The diode does not produce any voltage whatsoever so person #1 gave you wrong advice. Person #2 is correct but to generate any high voltage (apart from here being much more efficient ways) you have to use the speed of the pulse in a controlled manner, usually a step up transformer. Bear in mind that pulse may only be a few uS long so as a power supply source they are useless.
Brian.
To my knowledge, Zeners are P/N junctions with doping allowing to "tune" the reverse breakdown at certain voltages. saw 3 V Zeners as well as 67V ones. Some exhibit a "bent" in I/V curve which is used as a negative resistance, to generate noise from several Hz up to ~50 MHz.
Avalanche breakdown can be seen in almost an P/N junctions, and usually destroys the junction. Using a series resistor to limit the current, a diode or a transistor generates noise or pulses of the amplitude corresponding to the breakdown voltage.
Special P/N juctions were made to generate a negative resistance usable up to >100 GHz. The junction should be coupled to a high-Q resonator to generate a "clean" spectrum, still it is noisy.
Another P/N junction type, usually e-b transistor junctions and specials with a "guard ring", have breakdown voltages ranging from 5 to 35 V, and can be used as wideband noise sources, up to ~90 GHz. Spectrum strongly depends on the current, my noise sources of this type are nice and flat with 5 to 15 mA.

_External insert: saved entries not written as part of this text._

DFT results

At the r²SCAN level, Ti$_{6}$Ge$_{5}$ in Ibam shows an elastic shear modulus of 93 GPa and a Young's modulus of elasticity of 227 GPa.

According to r²SCAN, K$_{2}$Cu$_{2}$Te$_{5}$ in Cmcm has an elastic shear modulus of 15.1 GPa and a Young's modulus of elasticity of 38 GPa.

According to r²SCAN, Ti$_{3}$Zn$_{2}$O in P4$_{1}$32 has an elastic shear modulus of 101 GPa and a Young's modulus of elasticity of 248 GPa.

At the r²SCAN level, VGe$_{2}$ (vanadium digermanide) in P6$_{2}$22 shows an elastic shear modulus of 114 GPa and a Young's modulus of elasticity of 271 GPa.

According to r²SCAN, spinel sodium tungstate has an elastic shear modulus of 34 GPa and a Young's modulus of elasticity of 86 GPa.

At the r²SCAN level, ZnTi$_{5}$N$_{6}$ in C2/m shows an elastic shear modulus of 178 GPa and a Young's modulus of elasticity of 441 GPa.

At the r²SCAN level, ScCoSi$_{3}$ in Cmmm shows an elastic shear modulus of 79 GPa and a Young's modulus of elasticity of 200 GPa.

According to r²SCAN, Hf$_{2}$ZrSi$_{2}$ in Pmc2$_{1}$ has an elastic shear modulus of 103 GPa and a Young's modulus of elasticity of 250 GPa.

At the r2SCAN+rVV10 level, HgBeTe₂ in I4̄2d, no. 122 shows an elastic shear modulus of 25 GPa and a Young's modulus of elasticity of 64 GPa.

According to r²SCAN, Co$_{7}$Si in Fm$\bar{3}$m has an elastic shear modulus of 86 GPa and a Young's modulus of elasticity of 225 GPa.

According to r²SCAN, Ti2Ge3 in Cmce has an elastic shear modulus of 60 GPa and a Young's modulus of elasticity of 153 GPa.

According to r²SCAN, LiPdH$_{3}$ in Pm$\bar{3}$m has an elastic shear modulus of 41 GPa and a Young's modulus of elasticity of 108 GPa.

Experiment gives Sc2O3 (Ia-3) a Young's modulus of 225 GPa (ceramic). Experiment gives Sc2O3 (cubic, Ia-3) a shear modulus of 90 GPa (293 K). According to r²SCAN, Gd2S3-type scandium oxide has an elastic shear modulus of 81.7 GPa and a Young's modulus of elasticity of 213 GPa.

At the r²SCAN level, ScZr9Al2 in P4/mmm shows an elastic shear modulus of 48 GPa and a Young's modulus of elasticity of 122 GPa.

At the r²SCAN level, YCoGa$_{3}$Ge in I4/mmm shows an elastic shear modulus of 48 GPa and a Young's modulus of elasticity of 121 GPa.

According to r2SCAN+rVV10, rock-salt BaTe in Fm-3m has an elastic shear modulus of 18.7 GPa and a Young's modulus of elasticity of 47 GPa.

Crystal  Symmetry  Method  Remark  Result
Ca3Cd(CO3)4  R32  HSE06 hybrid DFT  -  theoretical least direct gap 5.27 eV; theoretical band gap with spin-orbit coupling 5.27 eV
LiUCl4  I4_1/a, No. 88  HSE06 hybrid DFT  -  theoretical least direct gap 3.46 eV
Na3Sm2TmS6  C2/m, No. 12  HSE06 hybrid DFT  4f levels left out  theoretical least direct gap 3.51 eV
Cs3NaHg2H8  P-3m1, No. 164  r2SCAN meta-GGA  -  theoretical least direct gap 3.45 eV; theoretical band gap with spin-orbit coupling 3.37 eV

Computed values

Q: What does TM give for Ti2SeS (P-6m2) (1 + 1 superlattice)?
A: The density of states within about 0.4 eV of the Fermi level is 0.311 states/eV per atom.

Task: estimate the HSE06 hybrid DFT result for Ti6MoFe (Pm-3).
Answer: density of states within about 0.4 eV of the Fermi level 1.329 states/eV per atom

Q: What does MS-PBEl give for GdCu2 (Imma)?
A: The density of states within about 0.4 eV of the Fermi level is 0.638 states/eV per atom, the spin polarisation near the Fermi level is 7.18 % and the largest spin moment on one atom is 6.952 μB.

Task: estimate the r2SCAN+SOC result for VSeS (No. 156) (3:3 superlattice).
Answer: density of states within about 0.4 eV of the Fermi level 0.537 states/eV per atom, largest spin moment on one atom 1.186 μB and largest orbital moment on one atom, in size 0.023 μB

DFT results

PET-OMat-S+D3(BJ) (machine-learned potential) run on BaAu2Te2 (I4/mmm) (remark: without LO-TO splitting) finished: ω_max(Γ) = 131 1/cm
DFT-HSE06 run on GaVO4 (Fd-3m) finished: cell volume per atom = 11.4 Å³ per atom
DFT-HSE06 run on Au4Si (I-42m) finished: cell volume per atom = 18.0 Å³ per atom
DFT-PBEsol run on Au2CdZn3AlGaS8 (P1) finished: cell volume per atom = 20.5 Å³ per atom
DFT-r2SCAN run on PtGeS (P213) finished: calculated bandgap = 1.21 eV
DFT-HSE06 run on LaGa6Si (P4/mmm), lattice fixed to that of LaGa6Al finished: calculated bandgap = 0.00 eV
DFT-HSE06 run on ScZn2Al3 (P6/mmm) finished: lowest zone-center optical phonon frequency (negative if imaginary) = 35.58 1/cm
DFT-r2SCAN run on CrCo2Ga (I4/mmm) (remark: doubtful: two programs disagree under PBEsol) finished: density = 8.714 g/cm3
DFT (LDA) run on Au2In (I4/mmm) finished: mean density of states in a window of roughly ±0.2 eV centred on E_F = 0.314 states/eV per atom, average Fermi velocity = 11.11 10⁵ m/s
DFT (LDA) run on ZrNbAl6 (Cmmm) finished: cell volume per atom = 16.1 Å³ per atom
revTPSS run on In5AlAs6 (P-4m2), lattice fixed to that of In5AlP6 finished: calculated lowest direct bandgap = 0.656 eV
optB88-vdW run on YInCu (I4mm) finished: enthalpy of formation = -0.23 eV per atom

For pulse generators try to use ordinary switching transistors with c-e breakdown 50 V, use a large collector resistance like >10 kOhms. With a coaxial-cable section used as a delay line, collector voltage pulses are nice and >50 V upon triggering by e-b voltage pulse.
Many years ago, H-P issued a white paper on avalanche-diode pulse generators, used in their wide-spectrum pulse generators.